According to the article about pianist Ann Herlong, in which year did she first attend the Van Cliburn competition for amateurs?

(TEXT BLOCK Opens)

Always striving to play her best, Ann Herlong challenges herself again by entering Van Cliburn competition

By emily

Herlong
By Jennifer Becknell
The Herald

The Herald Performer and piano teacher Ann Herlong spends five to six hours a day practicing her competitive program, which includes Bach, Beethoven, Chopin, Rachmaninoff and Debussy, on her mother’s Baldwin grand piano.When Ann Herlong placed third in a prestigious international piano competition three years ago, it was a highlight of her lifetime love of music.

Next week, she has yet another chance.

The popular local performer and beloved piano teacher leaves this weekend for her third trip to the Van Cliburn Foundation’s International Piano Competition for Outstanding Amateurs. At 77, she will be the oldest of 75 pianists to compete in the Fort Worth, Texas, event.

“I’m just striving to do the best I can,” said Herlong, who spends five to six hours every day practicing her program, which includes a difficult selection of classical arrangements — Bach, Beethoven, Chopin, Rachmaninoff and Debussy.

“It’s a heavy program, and it has taken sacrifices,” she said.

She first attended the competition in 2002; the contestants are selected after submitting taped recordings of their playing. She competed again in 2005, when she was one of six who advanced to the finals; she placed third.

“Just because it’s an amateur competition doesn’t mean the playing is on an amateur level,” said Matthew Manwarren, a Winthrop University piano professor who has been Herlong’s coach. “Many of these people who compete are professionally trained pianists.”

Just getting chosen to compete is an accomplishment, he said. “To make it to that level among some pretty powerful players is an outstanding achievement,” he said.

Cliburn attained world fame as a classical pianist when he won the International Tchaikovsky Competition in Moscow in 1958, at the height of the Cold War. The nonprofit foundation that was established in his name sponsors competitions and concerts and offers educational programs.

(TEXT BLOCK Closes)
(RECORD SET Opens)

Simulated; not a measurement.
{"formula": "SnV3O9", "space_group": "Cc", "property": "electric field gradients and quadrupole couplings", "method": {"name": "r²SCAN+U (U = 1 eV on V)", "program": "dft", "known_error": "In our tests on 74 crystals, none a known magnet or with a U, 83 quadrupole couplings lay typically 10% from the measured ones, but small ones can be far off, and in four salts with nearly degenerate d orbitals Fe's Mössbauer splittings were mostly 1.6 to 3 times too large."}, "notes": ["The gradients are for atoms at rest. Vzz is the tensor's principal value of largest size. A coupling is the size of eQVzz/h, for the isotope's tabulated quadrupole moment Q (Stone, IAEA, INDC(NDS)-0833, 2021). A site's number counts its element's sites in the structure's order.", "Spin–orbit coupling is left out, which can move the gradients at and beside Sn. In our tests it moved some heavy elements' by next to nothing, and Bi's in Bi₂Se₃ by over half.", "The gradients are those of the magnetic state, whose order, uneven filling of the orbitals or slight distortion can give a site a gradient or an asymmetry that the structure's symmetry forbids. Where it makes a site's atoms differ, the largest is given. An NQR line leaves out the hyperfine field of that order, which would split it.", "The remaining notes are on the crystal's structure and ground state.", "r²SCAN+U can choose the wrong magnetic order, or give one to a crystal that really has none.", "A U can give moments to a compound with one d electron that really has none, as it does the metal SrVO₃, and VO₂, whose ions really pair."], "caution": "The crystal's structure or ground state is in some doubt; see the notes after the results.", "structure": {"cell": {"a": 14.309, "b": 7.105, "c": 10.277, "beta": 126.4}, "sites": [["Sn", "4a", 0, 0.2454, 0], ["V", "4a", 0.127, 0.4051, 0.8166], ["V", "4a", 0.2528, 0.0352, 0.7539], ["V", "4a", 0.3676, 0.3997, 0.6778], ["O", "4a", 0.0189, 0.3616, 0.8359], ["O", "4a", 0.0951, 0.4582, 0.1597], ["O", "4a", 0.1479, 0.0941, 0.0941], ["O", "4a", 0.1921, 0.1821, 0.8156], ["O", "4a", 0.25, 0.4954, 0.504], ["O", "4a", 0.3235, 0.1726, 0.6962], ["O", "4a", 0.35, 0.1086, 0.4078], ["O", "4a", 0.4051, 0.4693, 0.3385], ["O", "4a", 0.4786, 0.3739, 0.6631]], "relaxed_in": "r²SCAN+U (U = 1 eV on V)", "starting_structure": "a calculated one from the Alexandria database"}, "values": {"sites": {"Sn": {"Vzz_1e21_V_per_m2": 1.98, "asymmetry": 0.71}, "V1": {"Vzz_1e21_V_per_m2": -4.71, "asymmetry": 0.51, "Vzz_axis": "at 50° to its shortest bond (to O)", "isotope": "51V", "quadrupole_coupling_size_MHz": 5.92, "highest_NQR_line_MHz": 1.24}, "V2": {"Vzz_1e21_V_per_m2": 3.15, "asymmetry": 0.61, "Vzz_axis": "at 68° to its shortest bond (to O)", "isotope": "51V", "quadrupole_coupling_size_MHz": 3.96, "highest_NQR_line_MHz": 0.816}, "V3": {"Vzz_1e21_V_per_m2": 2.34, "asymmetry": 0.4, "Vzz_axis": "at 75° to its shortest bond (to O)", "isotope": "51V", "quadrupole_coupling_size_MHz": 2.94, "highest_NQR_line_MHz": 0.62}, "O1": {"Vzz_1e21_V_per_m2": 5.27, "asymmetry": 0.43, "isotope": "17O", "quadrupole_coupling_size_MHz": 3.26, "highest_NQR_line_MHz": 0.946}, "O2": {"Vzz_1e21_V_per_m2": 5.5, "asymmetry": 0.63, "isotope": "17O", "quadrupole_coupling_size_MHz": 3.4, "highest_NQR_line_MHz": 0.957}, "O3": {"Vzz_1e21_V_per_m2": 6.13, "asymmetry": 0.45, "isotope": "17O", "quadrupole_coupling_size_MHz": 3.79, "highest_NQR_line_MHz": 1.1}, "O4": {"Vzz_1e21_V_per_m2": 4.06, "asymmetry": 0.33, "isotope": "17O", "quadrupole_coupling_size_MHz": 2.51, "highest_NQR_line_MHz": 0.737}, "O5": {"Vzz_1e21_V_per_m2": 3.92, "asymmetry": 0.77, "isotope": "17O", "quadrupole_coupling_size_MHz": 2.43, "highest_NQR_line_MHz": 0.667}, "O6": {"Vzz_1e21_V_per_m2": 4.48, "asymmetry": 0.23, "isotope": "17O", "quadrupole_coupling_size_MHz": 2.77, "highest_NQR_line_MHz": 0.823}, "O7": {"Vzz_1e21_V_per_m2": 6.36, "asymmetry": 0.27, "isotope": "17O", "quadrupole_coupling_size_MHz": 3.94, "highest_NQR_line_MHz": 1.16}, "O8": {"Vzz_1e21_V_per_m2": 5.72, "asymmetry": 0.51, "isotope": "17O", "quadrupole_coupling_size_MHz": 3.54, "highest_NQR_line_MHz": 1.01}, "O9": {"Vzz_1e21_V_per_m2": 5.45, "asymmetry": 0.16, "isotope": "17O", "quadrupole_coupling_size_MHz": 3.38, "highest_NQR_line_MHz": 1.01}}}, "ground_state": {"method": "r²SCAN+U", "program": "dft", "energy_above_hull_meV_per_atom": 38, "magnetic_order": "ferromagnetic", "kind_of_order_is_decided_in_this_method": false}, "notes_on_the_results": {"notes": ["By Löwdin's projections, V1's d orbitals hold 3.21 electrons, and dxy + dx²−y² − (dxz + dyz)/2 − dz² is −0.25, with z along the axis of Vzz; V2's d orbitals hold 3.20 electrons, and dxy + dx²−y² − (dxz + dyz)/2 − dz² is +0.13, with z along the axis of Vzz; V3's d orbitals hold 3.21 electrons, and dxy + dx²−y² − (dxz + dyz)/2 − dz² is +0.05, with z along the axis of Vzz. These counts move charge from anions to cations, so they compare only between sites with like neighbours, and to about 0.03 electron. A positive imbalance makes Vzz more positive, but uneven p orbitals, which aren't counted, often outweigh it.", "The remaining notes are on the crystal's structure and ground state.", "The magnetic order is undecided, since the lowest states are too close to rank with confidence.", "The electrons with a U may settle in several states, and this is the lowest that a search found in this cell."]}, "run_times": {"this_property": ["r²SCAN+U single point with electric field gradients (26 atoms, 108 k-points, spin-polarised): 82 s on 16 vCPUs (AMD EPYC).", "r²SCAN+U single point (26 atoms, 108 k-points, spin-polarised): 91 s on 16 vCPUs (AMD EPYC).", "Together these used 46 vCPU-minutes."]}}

(RECORD SET Closes)
(RECORD SET Opens)

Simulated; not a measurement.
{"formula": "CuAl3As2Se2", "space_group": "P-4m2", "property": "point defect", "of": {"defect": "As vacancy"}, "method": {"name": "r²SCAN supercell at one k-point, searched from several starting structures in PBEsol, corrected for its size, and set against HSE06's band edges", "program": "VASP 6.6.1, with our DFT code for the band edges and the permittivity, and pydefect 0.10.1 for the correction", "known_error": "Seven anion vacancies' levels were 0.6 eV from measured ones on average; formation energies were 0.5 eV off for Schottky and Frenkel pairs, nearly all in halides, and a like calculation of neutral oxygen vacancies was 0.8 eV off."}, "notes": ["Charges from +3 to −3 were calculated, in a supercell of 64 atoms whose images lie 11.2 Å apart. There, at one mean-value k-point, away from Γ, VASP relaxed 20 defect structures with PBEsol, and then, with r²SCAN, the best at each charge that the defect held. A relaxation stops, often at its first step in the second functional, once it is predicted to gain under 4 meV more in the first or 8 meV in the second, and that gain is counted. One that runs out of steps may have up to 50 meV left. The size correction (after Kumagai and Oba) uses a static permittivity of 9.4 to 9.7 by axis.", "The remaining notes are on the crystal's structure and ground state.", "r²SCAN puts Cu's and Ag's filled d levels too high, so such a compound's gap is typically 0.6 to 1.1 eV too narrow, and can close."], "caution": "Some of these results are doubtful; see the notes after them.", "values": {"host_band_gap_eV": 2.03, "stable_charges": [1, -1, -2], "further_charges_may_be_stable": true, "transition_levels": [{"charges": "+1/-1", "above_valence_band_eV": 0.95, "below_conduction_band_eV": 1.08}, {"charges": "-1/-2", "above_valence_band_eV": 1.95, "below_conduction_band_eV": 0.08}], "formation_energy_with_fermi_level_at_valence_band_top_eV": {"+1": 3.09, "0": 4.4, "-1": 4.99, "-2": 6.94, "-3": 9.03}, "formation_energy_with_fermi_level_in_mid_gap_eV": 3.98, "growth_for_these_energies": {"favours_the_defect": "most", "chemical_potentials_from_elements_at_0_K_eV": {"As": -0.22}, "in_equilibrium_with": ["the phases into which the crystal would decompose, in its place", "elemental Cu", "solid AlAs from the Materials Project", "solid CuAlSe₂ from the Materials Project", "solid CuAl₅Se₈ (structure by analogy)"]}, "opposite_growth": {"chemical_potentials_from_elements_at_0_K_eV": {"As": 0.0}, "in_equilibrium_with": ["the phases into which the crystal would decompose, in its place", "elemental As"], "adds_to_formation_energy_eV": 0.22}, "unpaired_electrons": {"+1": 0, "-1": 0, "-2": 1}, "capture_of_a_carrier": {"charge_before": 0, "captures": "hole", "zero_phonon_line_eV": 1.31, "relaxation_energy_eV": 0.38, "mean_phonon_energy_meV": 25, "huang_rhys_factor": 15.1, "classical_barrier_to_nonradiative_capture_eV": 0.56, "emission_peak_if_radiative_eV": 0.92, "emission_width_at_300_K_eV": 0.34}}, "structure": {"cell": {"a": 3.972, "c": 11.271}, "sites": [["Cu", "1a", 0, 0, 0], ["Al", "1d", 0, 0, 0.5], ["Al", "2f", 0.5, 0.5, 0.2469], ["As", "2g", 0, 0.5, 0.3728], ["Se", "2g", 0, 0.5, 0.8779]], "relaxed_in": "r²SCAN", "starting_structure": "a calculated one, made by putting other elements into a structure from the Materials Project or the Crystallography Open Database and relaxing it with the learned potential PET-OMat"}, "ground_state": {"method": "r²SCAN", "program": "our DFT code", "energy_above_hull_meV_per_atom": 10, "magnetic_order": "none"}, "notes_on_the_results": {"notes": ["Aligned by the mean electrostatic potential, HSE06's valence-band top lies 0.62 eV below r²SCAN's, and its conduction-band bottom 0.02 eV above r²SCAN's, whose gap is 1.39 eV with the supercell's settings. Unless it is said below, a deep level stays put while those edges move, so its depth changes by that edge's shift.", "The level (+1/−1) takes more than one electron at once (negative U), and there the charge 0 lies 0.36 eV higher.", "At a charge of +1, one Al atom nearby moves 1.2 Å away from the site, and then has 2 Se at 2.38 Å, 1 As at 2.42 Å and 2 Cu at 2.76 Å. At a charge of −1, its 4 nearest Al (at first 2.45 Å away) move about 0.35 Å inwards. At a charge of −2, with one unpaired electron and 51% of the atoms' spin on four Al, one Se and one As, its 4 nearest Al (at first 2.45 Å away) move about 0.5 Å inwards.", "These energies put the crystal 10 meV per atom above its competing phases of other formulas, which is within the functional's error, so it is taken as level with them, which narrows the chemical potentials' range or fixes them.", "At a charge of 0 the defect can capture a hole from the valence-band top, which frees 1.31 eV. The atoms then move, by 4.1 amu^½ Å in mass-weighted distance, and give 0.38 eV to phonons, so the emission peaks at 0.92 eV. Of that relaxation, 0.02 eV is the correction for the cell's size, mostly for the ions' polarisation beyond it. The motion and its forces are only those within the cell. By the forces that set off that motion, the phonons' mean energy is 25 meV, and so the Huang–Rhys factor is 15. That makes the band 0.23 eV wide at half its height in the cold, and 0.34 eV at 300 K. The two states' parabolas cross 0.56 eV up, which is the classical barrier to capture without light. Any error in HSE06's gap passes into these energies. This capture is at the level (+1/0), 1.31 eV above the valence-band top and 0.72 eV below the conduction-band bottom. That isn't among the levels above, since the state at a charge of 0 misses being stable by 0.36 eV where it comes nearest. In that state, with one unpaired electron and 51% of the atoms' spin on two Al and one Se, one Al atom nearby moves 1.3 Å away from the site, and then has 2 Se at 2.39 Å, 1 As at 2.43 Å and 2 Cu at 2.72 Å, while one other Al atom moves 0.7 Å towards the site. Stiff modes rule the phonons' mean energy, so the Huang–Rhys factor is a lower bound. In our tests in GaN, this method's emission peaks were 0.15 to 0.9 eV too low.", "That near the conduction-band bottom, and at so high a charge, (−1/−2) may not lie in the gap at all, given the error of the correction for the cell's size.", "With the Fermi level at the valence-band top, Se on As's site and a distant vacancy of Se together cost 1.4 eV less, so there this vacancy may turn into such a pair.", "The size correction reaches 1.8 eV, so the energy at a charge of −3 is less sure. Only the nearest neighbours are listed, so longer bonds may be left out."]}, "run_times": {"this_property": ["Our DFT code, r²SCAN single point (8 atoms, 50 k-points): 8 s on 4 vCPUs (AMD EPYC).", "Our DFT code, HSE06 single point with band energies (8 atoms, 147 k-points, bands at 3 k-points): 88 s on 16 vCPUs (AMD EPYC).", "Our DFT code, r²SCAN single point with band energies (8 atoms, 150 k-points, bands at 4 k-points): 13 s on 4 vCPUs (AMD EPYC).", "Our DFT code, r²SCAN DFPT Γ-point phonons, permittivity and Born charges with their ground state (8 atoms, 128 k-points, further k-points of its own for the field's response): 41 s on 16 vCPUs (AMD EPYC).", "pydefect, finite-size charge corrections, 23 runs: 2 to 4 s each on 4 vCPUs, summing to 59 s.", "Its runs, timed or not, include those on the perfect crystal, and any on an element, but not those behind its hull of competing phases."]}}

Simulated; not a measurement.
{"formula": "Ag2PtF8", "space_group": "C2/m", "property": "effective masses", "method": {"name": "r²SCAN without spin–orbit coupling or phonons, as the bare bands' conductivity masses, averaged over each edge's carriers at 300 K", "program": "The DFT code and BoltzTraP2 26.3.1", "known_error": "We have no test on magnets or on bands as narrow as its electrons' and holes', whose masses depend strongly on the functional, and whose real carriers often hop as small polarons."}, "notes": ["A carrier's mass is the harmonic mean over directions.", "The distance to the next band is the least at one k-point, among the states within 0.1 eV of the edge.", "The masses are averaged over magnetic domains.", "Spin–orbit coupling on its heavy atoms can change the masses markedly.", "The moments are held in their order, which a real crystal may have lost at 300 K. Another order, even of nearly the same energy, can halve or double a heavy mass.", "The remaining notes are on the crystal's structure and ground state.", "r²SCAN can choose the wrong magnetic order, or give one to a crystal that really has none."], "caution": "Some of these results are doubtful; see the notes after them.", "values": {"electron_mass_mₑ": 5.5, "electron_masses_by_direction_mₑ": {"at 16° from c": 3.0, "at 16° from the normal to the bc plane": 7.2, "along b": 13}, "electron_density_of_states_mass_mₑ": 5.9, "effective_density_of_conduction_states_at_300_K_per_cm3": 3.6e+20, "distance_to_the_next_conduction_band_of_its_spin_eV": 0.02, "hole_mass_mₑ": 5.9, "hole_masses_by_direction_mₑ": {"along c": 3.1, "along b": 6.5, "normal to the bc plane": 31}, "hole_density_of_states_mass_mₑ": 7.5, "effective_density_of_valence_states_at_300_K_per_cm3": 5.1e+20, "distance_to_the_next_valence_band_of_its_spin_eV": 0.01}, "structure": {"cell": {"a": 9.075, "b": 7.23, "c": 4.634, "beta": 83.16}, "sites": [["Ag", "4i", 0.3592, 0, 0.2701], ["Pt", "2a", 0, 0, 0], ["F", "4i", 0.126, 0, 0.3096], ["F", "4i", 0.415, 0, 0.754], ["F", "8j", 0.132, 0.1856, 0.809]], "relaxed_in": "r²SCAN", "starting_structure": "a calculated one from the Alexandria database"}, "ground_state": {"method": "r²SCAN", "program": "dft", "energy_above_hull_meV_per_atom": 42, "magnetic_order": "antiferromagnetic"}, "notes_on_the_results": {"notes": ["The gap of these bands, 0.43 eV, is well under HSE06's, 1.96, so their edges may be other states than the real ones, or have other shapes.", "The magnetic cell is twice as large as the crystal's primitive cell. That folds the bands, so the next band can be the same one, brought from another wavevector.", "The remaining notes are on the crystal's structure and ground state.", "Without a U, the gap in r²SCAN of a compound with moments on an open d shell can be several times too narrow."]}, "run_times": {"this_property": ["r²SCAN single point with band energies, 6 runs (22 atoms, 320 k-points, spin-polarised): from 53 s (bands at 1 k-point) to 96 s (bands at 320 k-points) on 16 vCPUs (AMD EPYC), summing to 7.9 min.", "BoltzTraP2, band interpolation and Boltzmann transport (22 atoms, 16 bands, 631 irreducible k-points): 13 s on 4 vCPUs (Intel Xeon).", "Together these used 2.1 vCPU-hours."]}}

(RECORD SET Closes)

→ **EXERCISE RESULT**:
She first attended it in 2002.